When you are visiting a friend living in an estate the experience can be quite different depending on which estate you are going into. Some estates ask you to write down your name and id on a piece of paper. Some use a sort of scanner device, that you don’t really know what it does or how it works. So lets clear the air a bit?

The information obtained at the gate

Normally the first thing an estate will acquire from you is your car image. As you approach the gate, there are normally many cameras that will pick you up coming in and leaving. Now the reasons for this can be many, including making sure they have a log of all the cars coming in exiting in case any incidents take place.

Another reason is that some not all, of the cameras, are licence plate recognition cameras, and can recognise your number plate and input it into a system to see if the plate belongs to a stolen car and who that plate belongs to now. Which sounds like a scary thing, and it is, but it’s far less scary as long as you aren’t someone who has stolen a car.

When you pull up to the gate if they are using paper as a capture system, they will probably ask for your name, and phone number and id. Now this information sitting on a piece of paper is quite useless. Because the use of paper-based capture systems takes so long to try and find relevant information. Whereas with an electronic system, searching for the time and date can be very easy.

When the guards at the gate scan your licence disk and drivers license, the device is comparing that data to government records to find out if your license is expired, where you live, what your name is, what type of car is the license for, what is the correct number plate for that car. Now that sounds a lot scarier, and it is. Because if a system like this is compromised, a lot of that information can be stolen by the attackers.

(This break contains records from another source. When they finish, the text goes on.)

0.8939, 0.6963], ["O", 0.9089, 0.847, 0.7925], ["O", 0.5207, 0.6575, 0.7374], ["Ti", 0.8743, 0.4495, 0.788], ["O", 0.3698, 0.7559, 0.9078], ["O", 0.6611, 0.3488, 0.6451], ["Ti", 0.8178, 0.4917, 0.9426], ["O", 0.2942, 0.5739, 0.808], ["O", 0.4171, 0.5236, 0.8669], ["Ca", 0.4492, 0.9553, 0.7252], ["O", 0.989, 0.992, 0.642], ["O", 0.5087, 0.9514, 0.9588], ["Ti", 0.6933, 0.9915, 0.9401], ["O", 0.1021, 0.2574, 0.7979], ["O", 0.4144, 0.1639, 0.7586], ["O", 0.3305, 0.7381, 0.7545], ["O", 0.4965, 0.2533, 0.9062], ["O", 0.0688, 0.0173, 0.754], ["O", 0.6559, 0.0445, 0.9062], ["Ti", 0.286, 0.4783, 0.9396], ["O", 0.8327, 0.5714, 0.804], ["O", 0.8095, 0.1374, 0.9605], ["O", 0.0899, 0.5701, 0.7049]]}, "definitions": "The barrier for holes is the channel's valence edge less the insulator's, and that for electrons is the insulator's conduction edge less the channel's. By our own rule, the glass's valence edge passes over one filled level for every 20 anions, which in oxides usually puts it 0.2 to 0.7 eV under the highest, and with nitrogen can put it further. Its conduction edge passes over up to as many empty levels that are spread over fewer than ten atoms.", "run_times": ["r²SCAN and HSE06 on the channel's crystal (4 atoms): 11 s on 16 vCPUs (Intel Xeon).", "melt, quench and vibrations of the glass with PET-MAD, 6 runs (107 atoms): 1,808 to 2,379 s each on 4 vCPUs (AMD EPYC).", "r²SCAN relaxation of the glass in the DFT code, 6 runs (107 atoms): 238 to 727 s each on 16 vCPUs (Intel Xeon).", "levels of the glass in the DFT code, once with HSE06 and twice with dielectric-dependent PBE0, 6 runs (107 atoms): 481 to 1,075 s each on 16 vCPUs (Intel Xeon).", "melt and quench of the insulator on the channel with PET-MAD, 10 runs (287 atoms): 1,204 to 1,695 s each on 16 vCPUs (AMD EPYC).", "r²SCAN relaxation of the stack in the DFT code, 10 runs (377 atoms): 394 to 1,107 s each on 16 vCPUs (Intel Xeon)."]}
may be a state of the vacuum.", "r²SCAN+rVV10": -1.419, "r²SCAN": -1.222, "PBEsol": -1.229, "LDA": -1.654, "one-shot HSE06": -1.024, "HSE06": -1.026}], "agreement": {"margin": 0.03, "all methods": {"on_each_member's_sign": {"agree": 2, "disagree": 0}, "on_each_pair's_order": {"agree": 1, "disagree": 0}}, "r²SCAN against r²SCAN+rVV10": {"on_each_member's_sign": {"agree": 2, "disagree": 0}, "on_each_pair's_order": {"agree": 1, "disagree": 0}, "mean_difference": 0.187, "mean_absolute_difference_as_percent_of_the_mean_size": 12.0, "mean_absolute_difference_in_changes_between_members_as_percent_of_their_mean_size": 7.5}, "PBEsol against r²SCAN+rVV10": {"on_each_member's_sign": {"agree": 2, "disagree": 0}, "on_each_pair's_order": {"agree": 1, "disagree": 0}, "mean_difference": 0.181, "mean_absolute_difference_as_percent_of_the_mean_size": 11.6, "mean_absolute_difference_in_changes_between_members_as_percent_of_their_mean_size": 6.1}, "LDA against r²SCAN+rVV10": {"on_each_member's_sign": {"agree": 2, "disagree": 0}, "on_each_pair's_order": {"agree": 1, "disagree": 0}, "mean_difference": -0.217, "mean_absolute_difference_as_percent_of_the_mean_size": 13.9, "mean_absolute_difference_in_changes_between_members_as_percent_of_their_mean_size": 12.9}, "one-shot HSE06 against r²SCAN+rVV10": {"on_each_member's_sign": {"agree": 2, "disagree": 0}, "on_each_pair's_order": {"agree": 1, "disagree": 0}, "mean_difference": 0.364, "mean_absolute_difference_as_percent_of_the_mean_size": 23.3, "mean_absolute_difference_in_changes_between_members_as_percent_of_their_mean_size": 22.5}, "HSE06 against r²SCAN+rVV10": {"on_each_member's_sign": {"agree": 2, "disagree": 0}, "on_each_pair's_order": {"agree": 1, "disagree": 0}, "mean_difference": 0.362, "mean_absolute_difference_as_percent_of_the_mean_size": 23.2, "mean_absolute_difference_in_changes_between_members_as_percent_of_their_mean_size": 22.5}}}, {"quantity": "the mean surface stress, in N/m", "methods_and_checks": ["Single points, in VASP unless another code is named, on r²SCAN+rVV10 structures that the learned potential PET-MAD searched, at 0 K with static nuclei. One-shot HSE06 is HSE06's energy and levels on r²SCAN+rVV10's orbitals, without self-consistency. It hasn't been checked against measurements. A search with twice the effort, from another seed, found a lower form, by over 0.02 J/m², in 4 of 34 films with an ending or moved ions that keep their phase. The largest gain was 0.09 J/m², or 8% of their mean surface energy."], "members": [{"member": "n = 1", "r²SCAN+rVV10": -0.59}, {"member": "n = 2", "note": "The first empty level of the film lies so near the vacuum's that it may be a state of the vacuum.", "r²SCAN+rVV10": -0.94}]}, {"quantity": "the polar shift in the film's middle, as a percentage of the crystal's", "methods_and_checks": ["Single points, in VASP unless another code is named, on r²SCAN+rVV10 structures that the learned potential PET-MAD searched, at 0 K with static nuclei. One-shot HSE06 is HSE06's energy and levels on r²SCAN+rVV10's orbitals, without self-consistency. It hasn't been checked against measurements. A search with twice the effort, from another seed, found a lower form, by over 0.02 J/m², in 4 of 34 films with an ending or moved ions that keep their phase. The largest gain was 0.09 J/m², or 8% of their mean surface energy. With hydrogen on the faces, the levels depend on which of several nearly tied arrangements is lowest. In 33 of our first 94 watered films with several forms, those within 0.1 eV of each other differed by over 0.5 eV in the vacuum's step, and by up to 1.9 eV, or 30% of an ionisation energy."], "members": [{"member": "n = 1", "r²SCAN+rVV10": 110.0}, {"member": "n = 2", "note": "The first empty level of the film lies so near the vacuum's that it may be a state of the vacuum.", "r²SCAN+rVV10": 110.0}]}]}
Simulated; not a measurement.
{"kind": "a ferroelectric domain wall in a random alloy", "material": "Al₀.₉₁₇Sc₀.₀₈₃N", "phase": "wurtzite (P6₃mc), whose non-polar parent has flat hexagonal layers. That phase is assumed, and needn't be the stable one, nor switch in practice", "condition": "on its own relaxed lattice", "wall": "180° wall on (21-30), an IDB* with a kink every 2½ cells, whose step moves those kinks", "method": "Plane-wave PAW DFT at 0 K, with no applied field and no zero-point energy, in the DFT code, whose builds are named with the runs below. The main method is r²SCAN+rVV10, on whose forces the structures were relaxed. The periodic cell has 216 sites and two walls, and is 28 Å long. It holds one random arrangement (number 3), with the guests spread evenly over the planes, and its lattice is the single domain's, relaxed in the host's shape. The wall's energy is the mean of four walls, from two cells in which the domains have changed places, so that the alloy's local preference for either domain cancels. One wall was then put at four places, 1.0 Å apart, which climbing elastic bands join. The learned potential PET-MAD proposed starts and steps. It relaxed 6 shaken copies of each single domain, 11 of each place of the wall and several starting paths for each band, and DFT tried the lowest. A copy of a single domain in which a row had reversed wasn't counted, though in a rich alloy one can be lower. The values in r²SCAN, PBEsol, LDA and HSE06 are single points on the main method's structures, stretched as each one's lattice of the pure host is, which tend to agree better than separate relaxations would. The DFT code's energies are on a shifted 2×2×1 k-mesh, at a cutoff of 540 eV (510 in HSE06). Its search for lower electronic states was on for each of those points, which were closed shells, without spin. Each step reverses only two columns, so its barrier goes by the few cations in those, and no mean is given.", "numerical_checks": "One arrangement in a small cell is only a sample. Along one series of AlScN the wall's energy strayed from a smooth trend by up to about 20%. Barriers hold only for the cell that is named, since in AlN eight lone defects' effects on one changed by 100% of their mean size, on average, in a cell of twice the area.", "series": ["The 180° wall on (21-30), an IDB* with a kink every 2½ cells, whose step moves those kinks, in AlN alloyed with Sc, in arrangement 3, changing the share of its Al that is replaced", "The 180° wall on (21-30), an IDB* with a kink every 2½ cells, whose step moves those kinks, in AlN with about 8% of its Al replaced, in arrangement 3, changing the guests"], "lab_check": "No measured barrier or binding energy was found, nor any directly measured wall energy, so those are unchecked. The main method met five of six marks on walls' structure and gap, which were set beforehand. At GaN's (10-10) wall one domain's Ga layers lie 7.5 pm along c from the other's N layers, against a measured 8 ± 1 (7% less), and the wall expands by 4.7 pm, against 0 ± 4, which is the miss (1.7% of the planes' spacing; Labat et al., doi:10.1021/acsnano.5b03857). That plane is lower than (11-20), as is seen. The gap there is unchanged within 0.4%, where luminescence suggests a fall of 0.55% (arXiv:1607.04036). That met its mark only barely, so small changes of a gap shouldn't be trusted. In GaN with 31% Sc, the steps between facing columns are 2% larger for the metals, and 15% smaller for N, than those imaged in a film that its authors modelled at that share (arXiv:2312.08645).", "wall_energy_mJ_per_m2": {"r²SCAN+rVV10": 242, "r²SCAN": 231, "PBEsol": 235, "LDA": 246, "HSE06": 232}, "agreement": "The methods agree on the sign of the wall's energy, and span 6% of the largest value.", "frame": "The wall lies in the xy plane, with the domain A above it and B below, and a step moves it upwards, so that B grows. From the non-polar parent, A's cations are shifted against its anions towards +x, and B's towards −x, and at a 90° wall both towards +z as well. A row is a line of atoms along x.", "steps": [{"band": 1, "cations_in_the_rows_that_reverse": {"Al": 4}, "barrier_upwards_and_downwards_eV": {"r²SCAN+rVV10": [0.951, 1.052], "r²SCAN": [0.957, 1.051], "PBEsol": [0.863, 0.961], "LDA": [0.893, 1.0], "HSE06": [0.941, 1.037]}}, {"band": 2, "cations_in_the_rows_that_reverse": {"Al": 4}, "barrier_upwards_and_downwards_eV": {"r²SCAN+rVV10": [1.047, 0.932], "r²SCAN": [1.046, 0.939], "PBEsol": [0.957, 0.851], "LDA": [0.993, 0.877], "HSE06": [1.033, 0.925]}}, {"band": 3, "cations_in_the_rows_that_reverse": {"Sc": 1, "Al": 3}, "barrier_upwards_and_downwards_eV": {"r²SCAN+rVV10": [0.83, 0.802], "r²SCAN": [0.839, 0.811], "PBEsol": [0.758, 0.732], "LDA": [0.783, 0.755], "HSE06": [0.823, 0.794]}}], "in_r²SCAN+rVV10": {"lattice_Å": {"a": 3.142, "c": 4.988}, "shift_between_the_domains_as_a_share_of_the_pure_host's": 0.982, "wall's_area_in_the_cell_Å2": 82.9, "pure_host's_wall_energy_mJ_per_m2": 292, "bonds_and_charges": {"about": "An ion's neighbours are the counter-ions within 1.27 times the mean of its three shortest bonds.", "in_a_single_domain": {"Sc": {"ions_by_number_of_neighbours": {"4": 9}, "shortest_mean_longest_bond_Å": [2.033, 2.055, 2.092], "least_and_most_Bader_charge": [1.88, 1.9]}, "N": {"least_and_most_Bader_charge": [-2.5, -2.18]}, "Al": {"ions_by_number_of_neighbours": {"4": 99}, "shortest_mean_longest_bond_Å": [1.854, 1.895, 1.96], "least_and_most_Bader_charge": [2.49, 2.5]}}, "within_2.9_Å_of_the_walls": {"Sc": {"ions_by_number_of_neighbours": {"4": 4}, "shortest_mean_longest_bond_Å": [2.016, 2.061, 2.143], "least_and_most_Bader_charge": [1.88, 1.9]}, "N": {"least_and_most_Bader_charge": [-2.51, -2.33]}, "Al": {"ions_by_number_of_neighbours": {"4": 44}, "shortest_mean_longest_bond_Å": [1.836, 1.89, 2.003], "least_and_most_Bader_charge": [2.49, 2.5]}}}}, "gap_on_the_k-mesh,_which_misses_Γ,_in_a_single_domain_and_with_the_walls_eV": {"r²SCAN+rVV10": [4.89, 4.52], "HSE06": [5.83, 5.46]}, "structure_in_r²SCAN+rVV10": {"about": "The atoms within 2.9 Å of the plane where the domains were joined, in Å.", "cell": [[9.975, 0.0, 0.0], [0.0, 8.312, 0.0], [-0.013, 2.949, 27.842]], "atoms": ["Al -0.399 2.377 -2.731", "Al 4.572 2.415 -2.806", "N 7.685 2.423 -2.608", "Al 2.081 4.192 -2.453", "N 0.186 4.142 -2.446", "Al 7.063 4.174 -2.382", "N 5.170 4.167 -2.408", "Al -0.423 7.732 -1.785", "N 2.740 7.530 -1.788", "Al 4.605 7.663 -1.747", "N 7.636 7.730 -1.747", "Sc 2.263 1.167 -1.431", "N 0.141 1.171 -1.408", "Al 7.045 1.180 -1.388", "N 5.042 1.180 -1.419", "Al -0.419 4.762 -0.778", "N 2.660 4.725 -0.735", "Al 4.578 4.774 -0.719", "N 7.640 4.794 -0.718", "Al 2.086 6.465 -0.415", "N 0.182 6.487 -0.544", "Al 7.087 6.530 -0.386", "N 5.181 6.521 -0.365", "Al 0.256 1.851 0.359", "N 2.162 1.836 0.482", "Al 5.199 1.807 0.390", "N 7.097 1.805 0.379", "Al 2.745 3.558 0.742", "N -0.330 3.583 0.693", "Al 7.722 3.547 0.706", "N 4.660 3.557 0.728", "Sc 0.078 7.139 1.392", "N 2.220 7.131 1.373", "Al 5.250 7.139 1.422", "N 7.240 7.148 1.418", "Al 2.755 0.596 1.724", "N -0.412 0.782 1.708", "Al 7.702 0.656 1.725", "N 4.662 0.592 1.740", "Al 0.251 4.117 2.411", "N 2.151 4.180 2.399", "Al 5.237 4.153 2.409", "N 7.123 4.143 2.395", "Al 2.752 5.923 2.723", "N -0.408 5.791 2.848", "Al 7.705 5.895 2.782", "N 4.669 5.938 2.759"]}, "run_times": ["r²SCAN+rVV10 relaxation of the unit cell, with starts or steps proposed by the learned potential PET-MAD, and its Berry phases (4 atoms): 26 s on 8 vCPUs (AMD EPYC).", "r²SCAN+rVV10 relaxations and elastic bands of a clean wall in the DFT code, with starts or steps proposed by the learned potential PET-MAD (108 atoms): 710 s on 8 vCPUs (AMD EPYC).", "r²SCAN+rVV10 single points, with a search for lower electronic states (108 atoms): 142 s on 8 vCPUs (AMD EPYC).", "r²SCAN+rVV10 relaxations of the alloy's two single domains, in the DFT code, with starts or steps proposed by the learned potential PET-MAD (216 atoms): 288 s on 16 vCPUs (Intel Xeon 6975P-C).", "r²SCAN+rVV10 relaxations of the alloy with the wall at one place, in the DFT code, with starts or steps proposed by the learned potential PET-MAD, 5 runs (216 atoms): 151 to 321 s each on 16 vCPUs (AMD EPYC, Intel Xeon).", "r²SCAN+rVV10 elastic bands of one step of the wall, in the DFT code, with starts or steps proposed by the learned potential PET-MAD, 3 runs (216 atoms): 657 to 1,611 s each on 16 vCPUs (AMD EPYC, Intel Xeon).", "r²SCAN+rVV10 single points, with a search for lower electronic states (216 atoms): 1,158 s on 16 vCPUs (AMD EPYC).", "r²SCAN relaxation of the unit cell, with starts or steps proposed by the learned potential PET-MAD, and its Berry phases (4 atoms): 22 s on 8 vCPUs (AMD EPYC).", "r²SCAN single points, with a search for lower electronic states (216 atoms): 869 s on 16 vCPUs (AMD EPYC).", "PBEsol relaxation of the unit cell, with starts or steps proposed by the learned potential PET-MAD, and its Berry phases (4 atoms): 20 s on 8 vCPUs (AMD EPYC).", "PBEsol single points, with a search for lower electronic states (216 atoms): 368 s on 16 vCPUs (AMD EPYC 9755).", "LDA relaxation of the unit cell, with starts or steps proposed by the learned potential PET-MAD, and its Berry phases (4 atoms): 17 s on 8 vCPUs (AMD EPYC).", "LDA single points, with a search for lower electronic states (216 atoms): 402 s on 16 vCPUs (Intel Xeon).", "HSE06 relaxation of the unit cell, with starts or steps proposed by the learned potential PET-MAD (4 atoms): 19 s on 8 vCPUs (AMD EPYC).", "HSE06 single points, with a search for lower electronic states (216 atoms): 5,404 s on 16 vCPUs (AMD EPYC)."]}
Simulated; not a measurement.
{"formula": "La4InSbS9", "space_group": "P4_12_12", "property": "the gap and the moments in HISS, a hybrid with two range separations", "method": {"name": "a middle-range hybrid, starting from the crystal as relaxed in r²SCAN", "program": "dft", "run_in": "HISS", "in_general": "HISS has exact exchange only at middle range (Lucero et al., 2012). Spin–orbit coupling and zero-point motion are left out. Allowing for those, in our tests it usually beat HSE06 in main-group semiconductors above 1.5 eV (tetrahedral ones mostly within 0.3), copper and silver halides, and wide-gap ionic crystals, though there it stays too narrow. Narrower gaps were too wide, and transition-metal oxides' by up to 3 eV. The DFT code gives the levels and the moments, and our own scripts find the band edges among them.", "caveats": ["The authors of HISS fitted its three parameters partly to the band gaps of a small set of solids, and this crystal may have been among them."]}, "notes": ["The DFT code calculated the crystal as relaxed in r²SCAN, with no atom moved, in HISS, which has exact exchange only at middle range, on PBE: at most 36%, where two electrons are 0.8 Å apart, and none where they meet or are far apart."], "structure": {"cell": {"a": 10.36, "c": 28.413}, "sites": [["La", "8b", 0.0007, 0.2333, 0.1991], ["La", "8b", 0.0101, 0.351, 0.0517], ["La", "8b", 0.0566, 0.7279, 0.9072], ["La", "8b", 0.06, 0.2748, 0.9105], ["In", "8b", 0.0122, 0.7966, 0.0468], ["Sb", "8b", 0.0085, 0.1346, 0.6935], ["S", "4a", 0.1813, 0.1813, 0], ["S", "4a", 0.8095, 0.8095, 0], ["S", "8b", 0.0033, 0.6049, 0.0981], ["S", "8b", 0.0001, 0.4967, 0.717], ["S", "8b", 0.0049, 0.983, 0.103], ["S", "8b", 0.0108, 0.1727, 0.7877], ["S", "8b", 0.0194, 0.8134, 0.8001], ["S", "8b", 0.1744, 0.7017, 0.626], ["S", "8b", 0.1869, 0.2991, 0.1273], ["S", "8b", 0.1941, 0.7982, 0.5049]], "relaxed_in": "r²SCAN", "starting_structure": "a measured one from the Crystallography Open Database"}, "values": {"band_gap_by_HISS_in_eV": 3.61, "excess_of_the_least_direct_gap_over_the_band_gap_by_HISS_in_eV": 0}, "notes_on_the_results": {"notes": ["Band gap (HISS): 3.61 eV, direct, at Γ. r²SCAN's own gap is 2.66 eV, from Γ to M, and its least direct gap is 2.68 eV."]}, "run_times": {"this_calculation": ["HISS single point (120 atoms, 4 k-points): 2.3 h on 32 vCPUs (AMD EPYC)."]}}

Systems from Identiscan have secure built and managed servers to make sure the data captured from the visitors at the gate remains secure and encrypted from outside attackers.

Cameras and electric fences

One thing that many people have seen about estates are the electric fences that surround them and the cameras that go along with them. Now here is a question for you, how do guards know which camera to look at when the alarm goes off? Well, Hikvision camera systems have a neat feature built into the DVR. Where each camera can be linked up to an alarm system output and when that alarm zone is triggered the control room which you are with, will get a notification. That notification will include a 5 seconds before and after a video clip from that camera that is nearest to that zone.

The guards themselves will also get a notification from the camera system showing them the camera that is linked to that zone. This can be very helpful to see what is happening from a distance so that the guards can focus on what to do next.

The electric fences can be linked up to an alarm system in zones so that when someone tries to pass over the fence it will trigger and the alarm will have a zone triggered. Now if you want the security company that you are with to get the zone that went off, you’ll need to either get an FSK radio or a GSM Radio. These two will allow the zone number that went off and then the Hikvision camera system can link up to that zone. If you want the security company to also get the live video from the DVR they will need to support it. Some companies like Premier Security support Hikvision uplinks to their alarm servers.

Patrolling around the estate

Another method that estates use to make sure that they have proper security is that they have the guards patrolling a route around the estate. This is done to make sure that there are no other entry points open for intruders to get in through. Patrolling is also done to make sure no intruders are walking around the estate at night if they did manage to get in without anyone knowing.

Patrol systems like the ones sold at Onguard are systems that are designed to let the manager of the estate know what the guards are doing. It allows for data capture like what time the guards started their routes if they missed any points and what point it was. They also have stay awakes built into them to make sure that the guards are not sleeping on the job at night.

The patrol routes are determined by where the points are placed in the estate and can be managed by the manager. They can be toggled on and off from the inline system that Onguard has put in place, to make sure that the manager has control at all times.

The new Onguard Mobi units even allow the guards to send an SOS in case help is need when they are on their patrol. This device also has GPS built-in, so that the manager can see where the guards are at all times.